A muon with rest energy 106 MeV is created at an altitude of \(4500 \mathrm{m}\) and travels downward toward Earth's surface. An observer on Earth measures its speed as \(0.980 c .\) (a) What is the muon's total energy in the Earth observer's frame of reference? (b) What is the muon's total energy in the muon's frame of reference?

Short answer

Answer: The muon's total energy in the Earth observer's frame of reference is 533 MeV, and its total energy in the muon's frame of reference is 106 MeV.

Step-by-step solution

Calculate the Lorentz factor for the muon's speed

The Lorentz factor is given by the formula: $$ \gamma = \frac{1}{\sqrt{1 - (\frac{v}{c})^2}} $$ Where \(v\) is the muon's speed and \(c\) is the speed of light.
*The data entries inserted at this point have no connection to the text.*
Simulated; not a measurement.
{"formula": "Y2Sc2Si2N", "space_group": "I4/mmm", "property": "magnetic moments under pressure", "method": {"name": "r²SCAN, from cells of slightly less and more volume with the shape and atoms relaxed, at 0 K", "program": "dft", "known_error": "In our tests of r²SCAN on three strongly magnetic metals, the net moment's fall with pressure was within 12% of the measured one in two of them, but three times too small in YFe₂, and in 29 crystals whose d ln m/d ln V was 1 or more, another meta-GGA found no magnetic order in half, and typically differed by a factor of two in the rest."}, "caution": "The crystal's structure or ground state is in some doubt; see the notes after the results.", "values": {"log_moment_slope_with_log_volume": 0.8, "hydrostatic_bulk_modulus_GPa": 100}, "structure": {"cell": {"a": 4.279, "c": 15.113}, "sites": [["Y", "4e", 0, 0, 0.1678], ["Sc", "4c", 0, 0.5, 0], ["Si", "4e", 0, 0, 0.3677], ["N", "2a", 0, 0, 0]], "relaxed_in": "r²SCAN", "starting_structure": "a guess, made by putting other elements into another crystal's structure, and relaxing or resizing it with learned potentials"}, "ground_state": {"method": "r²SCAN", "program": "dft", "energy_above_hull_meV_per_atom": 0, "magnetic_order": "ferromagnetic", "kind_of_order_is_decided_in_this_method": false}, "notes_on_the_results": {"notes": ["With 2% less and more volume (steps of 0.02 in ln V), and the shape and atoms relaxed, in the same magnetic order, the pressure changes by +2.09 and −1.92 GPa, which is a bulk modulus of 100 GPa. Each 1% of volume changes a by 0.31% and c by 0.38%.", "The integral of the spin density's size, which is 0.14 μB per atom, changes by −1.60% when squeezed and by +1.60% when stretched, so d ln m/d ln V is 0.80. The net moment changes by −0.009 and +0.008 μB per formula unit.", "The remaining notes are on the crystal's structure and ground state.", "The magnetic order is undecided, since the lowest states are too close to rank with confidence. DFT often gives a metal weak moments that the real one lacks, so this one's may not be real."]}, "run_times": {"this_property": ["r²SCAN relaxation in a fixed cell, 5 runs (7 atoms, 800 k-points, spin-polarised): from 12 s (1 step) to 22 s (4 steps) on 16 vCPUs (AMD EPYC), summing to 91 s."]}}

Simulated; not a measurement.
{"formula": "Mo5Sb4", "space_group": "I4/m", "property": "Bader charges", "method": {"name": "r²SCAN, with Bader's analysis of the density", "program": "our DFT code", "known_error": "In our tests on over 100 crystals, our DFT code's and VASP's mean charges of an element differed by 0.01 e in the median, and by about 0.3 e at most, in perchlorates, where our DFT code's match a calculation with all the electrons."}, "notes": ["A Bader charge is not an oxidation state: in a salt it's usually smaller, and in an alloy it also counts how the atoms share the space.", "Our own script averages the atoms' charges, and gives any maximum of the density on a bond between two like atoms of a non-metal or metalloid to those atoms.", "Electrons between the atoms, as in an electride, count as an atom's unless the density has a maximum there.", "The values leave out spin–orbit coupling."], "values": {"mean_charges_e": {"Mo": 0.26, "Sb": -0.33}, "mean_basin_volumes_Å3": {"Mo": 16.4, "Sb": 24.0}}, "structure": {"cell": {"a": 10.153, "c": 3.458}, "sites": [["Mo", "2a", 0, 0, 0], ["Mo", "8h", 0.3088, 0.3852, 0], ["Sb", "8h", 0.0625, 0.289, 0]], "relaxed_in": "r²SCAN", "starting_structure": "a calculated one from the Alexandria database"}, "ground_state": {"method": "r²SCAN", "program": "our DFT code", "energy_above_hull_meV_per_atom": 55, "magnetic_order": "none"}, "run_times": {"this_property": ["Our DFT code, r²SCAN single point with Bader charges (9 atoms, 625 k-points): 37 s on 4 vCPUs (AMD EPYC)."]}}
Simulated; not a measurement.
{"formula": "Ti3Zn2N", "space_group": "P4_132", "property": "orbital make-up of the electronic states", "method": {"name": "r²SCAN, with Löwdin's projections of the states", "program": "our DFT code", "known_error": "In our tests on 61 crystals, our DFT code and VASP agreed within 0.05 eV on a centre and 1 point on a share nine times in ten, but another choice of orbitals often changes a share by 10 to 60% of itself, and typically moves a centre by 0.1 eV, or by 0.3 for an early metal's d and 0.7 for a metal's p."}, "notes": ["Our DFT code projects the states on free atoms' orbitals, made orthogonal by Löwdin's method, and our own script averages over energy, so counts and shares are approximate.", "A shell's centre is the mean energy of the middle 80% of its filled states, over all its element's atoms, and its marks are the means around their 10% and 90% points. Its count includes its share of the bonds, so a formally empty shell has one too.", "What a shell has below the lowest energy that is counted, as in the 2s bands of N, O and F, is left out, so its count can be short.", "In our tests against measurement (in arXiv:1505.05245 and arXiv:2007.11150), r²SCAN put the d states of Zn and Cd 1.6 to 3.2 eV too high.", "Energies are from the Fermi level, and states are counted down to −12 eV, or −17 for Zn 3d. A shell may have gaps between its marks, so its centre is a mean and needn't be a level. Weight in a distant band can pull a mark far out, and the centre too.", "Densities of states are of both spins, and are converged to about 5%, except beside narrow peaks and in dips. Those at the Fermi level are averaged over about 0.1 eV, so beside a steep edge they take in its tail.", "The rest of the states lies in shells that aren't named, such as most elements' outer s, or in no orbital, as between the atoms. Most metals' empty p shells aren't projected on, so their neighbours' counts and shares take in part of that weight.", "The remaining notes are on the crystal's structure and ground state.", "r²SCAN can give a metal moments that are too large, or that the real one lacks, and can choose the wrong order."], "values": {"filled_shells": {"Ti 3d": {"electrons_per_atom": 2.9, "centre_eV": -1.85, "lower_mark_eV": -5.4, "upper_mark_eV": -0.3}, "Zn 3d": {"electrons_per_atom": 9.9, "centre_eV": -7.3, "lower_mark_eV": -7.7, "upper_mark_eV": -6.8}, "N 2p": {"electrons_per_atom": 4.2, "centre_eV": -4.77, "lower_mark_eV": -6.1, "upper_mark_eV": -3.4}}, "states_at_the_fermi_level_per_eV_per_atom": 0.74, "mean_states_per_eV_per_atom_in_ranges_from_the_fermi_level": {"−1.5 to 0 eV": 0.73, "−0.3 to 0 eV": 0.51, "0 to 0.3 eV": 0.53, "0 to 1.5 eV": 0.56}, "shares_at_the_fermi_level_percent": {"Ti 3d": 85, "Zn 3d": 1, "N 2p": 1, "the rest": 13}, "states_at_the_fermi_level_per_eV_per_atom_of_its_element": {"Ti 3d": 1.26, "Zn 3d": 0.027, "N 2p": 0.05}}, "structure": {"cell": {"a": 6.825}, "sites": [["Ti", "12d", 0.125, 0.2098, 0.4598], ["Zn", "8c", 0.0732, 0.0732, 0.0732], ["N", "4a", 0.375, 0.375, 0.375]], "relaxed_in": "r²SCAN", "starting_structure": "a calculated one from the Alexandria database"}, "ground_state": {"method": "r²SCAN", "program": "our DFT code", "energy_above_hull_meV_per_atom": 48, "magnetic_order": "ferromagnetic"}, "notes_on_the_results": {"notes": ["Within 1.5 eV of the Fermi level the density of states, per eV and atom and averaged over about 0.1 eV, is highest (0.99) at −0.85 eV. It stays above half of that from −1.63 to −0.33 eV, which reaches beyond those 1.5 eV. Within 1.5 eV of the Fermi level it is lowest (0.38) at −0.20 eV."]}, "run_times": {"this_property": ["Our DFT code, r²SCAN single point with density of states (24 atoms, 5×5×5 k-mesh, 10×10×10 k-mesh for the density of states, spin-polarised): 88 s on 16 vCPUs (AMD EPYC)."]}}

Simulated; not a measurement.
{"formula": "TlHgCl3", "space_group": "Pnma", "property": "relaxed structure and ground state", "method": {"name": "PBE", "program": "dft", "in_general": "The crystal is relaxed with density functional theory in a plane-wave PAW code, using PBE, a GGA functional, with spin. DFT starts from a learned potential's guess (PET-MAD or PET-OMat) where that lies near the starting structure, and from the starting structure too where the guess goes far. A few collinear magnetic orders are tried wherever a moment survives, and the relaxation keeps the starting symmetry unless such an order lowers it. All this is at 0 K, for perfectly ordered crystals, without zero-point energy, spin–orbit coupling, a Hubbard U or long-range dispersion forces.", "caveats": ["Spin–orbit coupling, which is left out, may narrow this gap. In our tests on 202 insulators with thallium, pooled over methods from PBE and r²SCAN to hybrids and G₀W₀, it took 0.15 eV off the gap in the median, and up to 1.0."]}, "values": {"volume_Å3_per_atom": 32.74, "density_g_per_cm3": 5.19, "formation_energy_eV_per_atom": -0.83, "band_gap_eV": 2.87, "least_direct_gap_eV": 2.89, "magnetic_order": "none"}, "structure": {"cell": {"a": 10.09, "b": 4.536, "c": 14.309}, "sites": [["Tl", "4c", 0.0148, 0.25, 0.1499], ["Hg", "4c", 0.3313, 0.25, 0.964], ["Cl", "4c", 0.2339, 0.25, 0.8139], ["Cl", "4c", 0.3458, 0.25, 0.5279], ["Cl", "4c", 0.4557, 0.25, 0.1039]], "relaxed_in": "PBE", "starting_structure": "a calculated one from the Materials Project", "before_relaxation": {"space_group": "Pnma", "cell": {"a": 9.248, "b": 4.37, "c": 14.073}, "sites": [["Tl", "4c", 0.048, 0.25, 0.1662], ["Hg", "4c", 0.3273, 0.25, 0.9534], ["Cl", "4c", 0.2277, 0.25, 0.7953], ["Cl", "4c", 0.3445, 0.25, 0.5162], ["Cl", "4c", 0.4571, 0.25, 0.1034]]}}, "notes_on_the_results": {"notes": ["Relaxed TlHgCl₃: space group Pnma, 20 atoms in the primitive cell, 32.74 Å³ per atom, 5.19 g/cm³", "Neighbours: Tl has 6 Cl at 3.06 to 3.57 Å [2 more Cl at 4.13 Å]. Hg has 4 Cl (2 at 2.36 and 2 at 3.03 Å, the nearest two 172° apart) [HgCl₄, with angles of 92, 93, 97 and 172°; 2 more Cl at 3.27 Å]. Cl1 has 1 Hg at 2.36 Å and 2 Tl at 3.42 Å. Cl2 has 2 Hg at 3.03 Å and 3 Tl (1 at 3.06 and 2 at 3.19 Å). Cl3 has 1 Hg at 2.36 Å and 1 Tl at 3.57 Å (Hg–Cl–Tl 158°).", "The strongest bonds, judged by their lengths, form chains, and the shortest contact between those is Hg–Cl at 3.27 Å.", "DFT ends in this structure from a learned potential's guess, which lay near the starting structure.", "Formation energy: −0.830 eV per atom, from hcp Tl (space group P6_3/mmc), bcc Hg (space group Im-3m; PBE puts this form 12 meV per atom lower than α-Hg) and Cl₂ molecules.", "Magnetism: no moments survive from a start with parallel spins.", "Band gap (PBE): 2.87 eV, indirect, from Γ to the zone-boundary point k = (0.5, 0, 0.5). The least direct gap is 2.89 eV, at a point near k = (0.33, 0, 0.33). Spin–orbit coupling, which is left out, may narrow this gap. In our tests on 202 insulators with thallium, pooled over methods from PBE and r²SCAN to hybrids and G₀W₀, it took 0.15 eV off the gap in the median, and up to 1.0. Here k is in the reciprocal axes of the conventional cell."]}, "run_times": {"this_calculation": ["PBE single point (20 atoms, 16 k-points, spin-polarised): 12 s on 4 vCPUs (AMD EPYC).", "PBE relaxation, 2 runs (20 atoms, 16 k-points): 9 s (2 steps) and 26 s (11 steps) on 4 vCPUs (AMD EPYC).", "PBE relaxation (20 atoms, 60 k-points, 2 steps): 9 s on 16 vCPUs (AMD EPYC).", "PBE single point with band energies (20 atoms, 16 k-points, bands at 46 k-points): 10 s on 16 vCPUs (Intel Xeon).", "PBE single point with band energies, 3 runs (20 atoms, 16 k-points): from 8 s (bands at 7 k-points) to 11 s (bands at 16 k-points) on 4 vCPUs (AMD EPYC), summing to 28 s.", "Together these used 10 vCPU-minutes."]}}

In this case, \(v = 0.980c\), so we can calculate the Lorentz factor as follows: $$ \gamma = \frac{1}{\sqrt{1 - (0.980)^2}} $$

Calculate the muon's total energy in the Earth observer's frame of reference

Now that we have the Lorentz factor, we can calculate the muon's total energy in the Earth observer's frame of reference using the formula: $$ E = \gamma mc^2 $$ Where \(m\) is the muon's rest mass, and \(c\) is the speed of light. In this problem, we are given the muon's rest energy, \(E_0 = 106 \mbox{ MeV}\). To find its rest mass, we can use the formula \(E_0 = mc^2\): $$ m = \frac{E_0}{c^2} $$ Now we can calculate the muon's total energy in the Earth observer's frame of reference: $$ E = \gamma \cdot mc^2 $$

Calculate the muon's total energy in the muon's frame of reference

In the muon's frame of reference, its speed is zero, and therefore, its Lorentz factor is 1. This means that its total energy is equal to its rest energy in this frame of reference: $$ E' = E_0 $$ Now, we can substitute the values and find the final answers for (a) and (b): (a) The muon's total energy in the Earth observer's frame of reference: $$ \gamma = \frac{1}{\sqrt{1 - (0.980)^2}} = 5.03 $$ $$ m = \frac{106 \mbox{ MeV}}{c^2} $$ $$ E = 5.03 \cdot 106 \mbox{ MeV} = 533 \mbox{ MeV} $$ (b) The muon's total energy in the muon's frame of reference: $$ E' = E_0 = 106 \mbox{ MeV} $$ So, the muon's total energy in the Earth observer's frame of reference is \(533 \mbox{ MeV}\), and its total energy in the muon's frame of reference is \(106 \mbox{ MeV}\).